Organizational communication involves the transmission of information within the organization. It reflects on the kind of information the organization as a whole intends to transmit and how best to do it. This information must be consistent with organizational culture, ethical values, behavior, objectives, and others (Samovar, 2009).

Change Management

Organizations are characterized as systems consisting of numerous subsystems. Each of these subsystems is separate and definable, but interrelated and interdependent also. The organization itself is a subsystem of the external business environment in which exists. This external environment includes aspects of social, cultural, political, and economic influences. Changes in these factors brings a lot of pressure on the organization, to which it has to cope and then balance itself in order to survive (Samovar, 2009).

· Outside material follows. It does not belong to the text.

or 8% of their mean surface energy."], "members": [{"member": "monoclinic (P2₁/c), (-101)", "r²SCAN+rVV10": -264.0, "r²SCAN": -291.4, "PBEsol": -269.9, "LDA": -328.5, "one-shot HSE06": -262.0}, {"member": "monoclinic (P2₁/c), (011)", "r²SCAN+rVV10": -256.9, "r²SCAN": -285.0, "PBEsol": -256.2, "LDA": -309.4, "one-shot HSE06": -257.4}, {"member": "monoclinic (P2₁/c), (110)", "r²SCAN+rVV10": -264.6, "r²SCAN": -291.1, "PBEsol": -269.2, "LDA": -330.2, "one-shot HSE06": -259.5}, {"member": "polar orthorhombic (Pca2₁), (011)", "note": "Its faces have over 11 μC/cm² of uncancelled charge.", "r²SCAN+rVV10": -169.3, "r²SCAN": -186.5, "PBEsol": -164.6, "LDA": -235.8, "one-shot HSE06": -152.0}, {"member": "polar orthorhombic (Pca2₁), (101)", "note": "A film that fails our marks for this phase is 0.36 J/m² lower in r²SCAN+rVV10. Its faces have over 11 μC/cm² of uncancelled charge. Any faces with which it leaves its phase are passed over, so its faces needn't be those that it has at other thicknesses.", "r²SCAN+rVV10": -141.6, "r²SCAN": -157.6, "PBEsol": -129.7, "LDA": -197.6, "one-shot HSE06": -119.3}, {"member": "polar orthorhombic (Pca2₁), (110)", "r²SCAN+rVV10": -246.7, "r²SCAN": -260.3, "PBEsol": -233.2, "LDA": -305.1, "one-shot HSE06": -218.3}, {"member": "tetragonal (P4₂/nmc), (100)", "note": "A film that fails our marks for this phase is 0.04 J/m² lower in r²SCAN+rVV10.", "r²SCAN+rVV10": -161.1, "r²SCAN": -174.4, "PBEsol": -155.9, "LDA": -235.0, "one-shot HSE06": -136.9}, {"member": "tetragonal (P4₂/nmc), (112)", "note": "A film that fails our marks for this phase is 0.11 J/m² lower in r²SCAN+rVV10. Any faces with which it leaves its phase are passed over, so its faces needn't be those that it has at other thicknesses.", "r²SCAN+rVV10": -213.8, "r²SCAN": -227.5, "PBEsol": -199.0, "LDA": -271.8, "one-shot HSE06": -184.2}], "agreement": {"margin": 3.0, "all methods": {"on_each_member's_sign": {"agree": 8, "disagree": 0}, "on_each_pair's_order": {"agree": 25, "disagree": 0, "too_close_to_tell": 3}}, "r²SCAN against r²SCAN+rVV10": {"on_each_member's_sign": {"agree": 8, "disagree": 0}, "on_each_pair's_order": {"agree": 27, "disagree": 0, "too_close_to_tell": 1}, "mean_difference": -19.5, "mean_absolute_difference_as_percent_of_the_mean_size": 9.1, "mean_absolute_difference_in_changes_between_members_as_percent_of_their_mean_size": 12.7}, "PBEsol against r²SCAN+rVV10": {"on_each_member's_sign": {"agree": 8, "disagree": 0}, "on_each_pair's_order": {"agree": 27, "disagree": 0, "too_close_to_tell": 1}, "mean_difference": 5.04, "mean_absolute_difference_as_percent_of_the_mean_size": 3.6, "mean_absolute_difference_in_changes_between_members_as_percent_of_their_mean_size": 16.1}, "LDA against r²SCAN+rVV10": {"on_each_member's_sign": {"agree": 8, "disagree": 0}, "on_each_pair's_order": {"agree": 26, "disagree": 0, "too_close_to_tell": 2}, "mean_difference": -61.9, "mean_absolute_difference_as_percent_of_the_mean_size": 28.8, "mean_absolute_difference_in_changes_between_members_as_percent_of_their_mean_size": 13.8}, "one-shot HSE06 against r²SCAN+rVV10": {"on_each_member's_sign": {"agree": 8, "disagree": 0}, "on_each_pair's_order": {"agree": 26, "disagree": 0, "too_close_to_tell": 2}, "mean_difference": 16.1, "mean_absolute_difference_as_percent_of_the_mean_size": 7.5, "mean_absolute_difference_in_changes_between_members_as_percent_of_their_mean_size": 24.2}}}, {"quantity": "the film's gap, in eV", "methods_and_checks": ["Single points, in VASP unless another code is named, on r²SCAN+rVV10 structures that the learned potential PET-MAD searched, at 0 K with static nuclei. One-shot HSE06 is HSE06's energy and levels on r²SCAN+rVV10's orbitals, without self-consistency. The crystals' ionisation energies in HSE06, one-shot or self-consistent, against 9 from photoemission on oxides and GaN: 7% off on average (our mark is 10%), and 3 are too large in size; the changes between them are 71% off (mark 50%), and 24 of 27 go the right way. This missed our marks. A search with twice the effort, from another seed, found a lower form, by over 0.02 J/m², in 4 of 34 films with an ending or moved ions that keep their phase. The largest gain was 0.09 J/m², or 8% of their mean surface energy. With hydrogen on the faces, the levels depend on which of several nearly tied arrangements is lowest. In 33 of our first 94 watered films with several forms, those within 0.1 eV of each other differed by over 0.5 eV in the vacuum's step, and by up to 1.9 eV, or 30% of an ionisation energy. One-shot gaps are wider than self-consistent ones by 10% in TiO2, 33% in CeO2, and within 5% of them in our other compounds that had both."], "members": [{"member": "monoclinic (P2₁/c), (-101)", "r²SCAN+rVV10": 4.33, "one-shot HSE06": 5.51}, {"member": "monoclinic (P2₁/c), (011)", "r²SCAN+rVV10": 4.44, "one-shot HSE06": 5.63}, {"member": "monoclinic (P2₁/c), (110)", "r²SCAN+rVV10": 4.33, "one-shot HSE06": 5.51}, {"member": "polar orthorhombic (Pca2₁), (011)", "note": "Its faces have over 11 μC/cm² of uncancelled charge.", "r²SCAN+rVV10": 3.32, "one-shot HSE06": 4.57}, {"member": "polar orthorhombic (Pca2₁), (101)", "note": "A film that fails our marks for this phase is 0.36 J/m² lower in r²SCAN+rVV10. Its faces have over 11 μC/cm² of uncancelled charge. Any faces with which it leaves its phase are passed over, so its faces needn't be those that it has at other thicknesses.", "r²SCAN+rVV10": 3.43, "one-shot HSE06": 4.68}, {"member": "polar orthorhombic (Pca2₁), (110)", "r²SCAN+rVV10": 4.53, "one-shot HSE06": 5.75}, {"member": "tetragonal (P4₂/nmc), (100)", "note": "A film that fails our marks for this phase is 0.04 J/m² lower in r²SCAN+rVV10.", "r²SCAN+rVV10": 4.3, "one-shot HSE06": 5.52}, {"member": "tetragonal (P4₂/nmc), (112)", "note": "A film that fails our marks for this phase is 0.11 J/m² lower in r²SCAN+rVV10. Any faces with which it leaves its phase are passed over, so its faces needn't be those that it has at other thicknesses.", "r²SCAN+rVV10": 4.74, "one-shot HSE06": 5.98}], "agreement": {"margin": 0.05, "one-shot HSE06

Organizational subsystems include structure, technology, objectives, psychosocial, and management factors. Structures display the manner tasks are networked with definite lines of authority and responsibility. Technology represents the means and methods used to achieve organizational objectives. These different subsystems need to be networked for organizational effectiveness. This integration is facilitated by the managerial subsystem with responsibility to regulate, control and integrate the subsystems through different organizational levels. The perspective of systems helps in planning for and managing change and guarding against resistances to change (Hubbard, 2004).


In sum, it is important to understand the role played by the key concepts and terms of organizational behavior in determining the effectiveness of the organization. Primarily, these terms assist leaders and managers to have a better understanding of organizations working environments.


Hubbard, E. (2004). He Diversity Scorecard. London: Butterworth-Heinemann.

Mawhinney, T. (1993). Organizational Culture, Ruled Governed Behavior and Organizational Behavior. New York: Routledge.

Samovar, L., Porter, R., & McDaniel, E. (2009). Communication between Cultures. London: Cengage.